Titelangaben
Metzger, Stefan ; Junkermann, Wolfgang ; Butterbach-Bahl, Klaus ; Schmid, Hans Peter ; Foken, Thomas:
Measuring the 3-D wind vector with a weight-shift microlight aircraft.
In: Atmospheric Measurement Techniques Discussions.
Bd. 4
(2011)
.
- S. 1303-1370.
ISSN 1867-8610
DOI: https://doi.org/10.5194/amtd-4-1303-2011
Abstract
This study investigates whether the 3-D wind vector can be measured reliably from a highly transportable and low-cost weight-shift microlight aircraft. Therefore we draw up a transferable procedure to accommodate flow distortion originating from the aircraft body and -wing. This procedure consists of the analysis of aircraft dynamics and seven successive calibration steps. For our aircraft the horizontal wind components receive their greatest single amendment (14%, relative to the initial uncertainty) from the correction of flow distortion magnitude in the dynamic pressure computation. Conversely the vertical wind component is most of all improved (31%) by subsequent steps considering the 3-D flow distortion distribution in the flow angle computations. Therein the influences of the aircraft's aeroelastic wing (53%), as well as sudden changes in wing loading (16%) are considered by using the measured lift coefficient as explanatory variable.
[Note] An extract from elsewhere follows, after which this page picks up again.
Learned estimates of DFT results (not calculations).

| Compound | Theory | Remark | Young's modulus of elasticity [GPa] |
|---|---|---|---|
| a-Si₂₉.₇Sr₇O₅₇N₆.₃ | ML-r²SCAN+rVV10 | a learned potential made the glass | 73 |
| amorphous Ti42Zr22Nb21Fe15 | ML-r²SCAN | a learned potential made the glass; the modulus is about 15% above a fully relaxed glass's | 80 |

Three independent lines of analysis are used to evaluate the quality of the wind measurement: (a) A wind tunnel study in combination with the propagation of sensor uncertainties defines the systems input uncertainty to ≈0.6 m s⁻¹ at the extremes of a 95% confidence interval. (b) During severe vertical flight manoeuvres the deviation range of the vertical wind component does not exceed 0.3 m s⁻¹. (c) The comparison with ground based wind measurements yields an overall operational uncertainty (root mean square deviation) of ≈0.4 m s⁻¹ for the horizontal and ≈0.3 m s⁻¹ for the vertical wind components. No conclusive dependence of the uncertainty on the wind magnitude (<8 m s⁻¹) or true airspeed (ranging from 23–30 m s⁻¹) is found. Hence our analysis provides the necessary basis to study the wind measurement precision and spectral quality, which is prerequisite for reliable eddy-covariance flux measurements.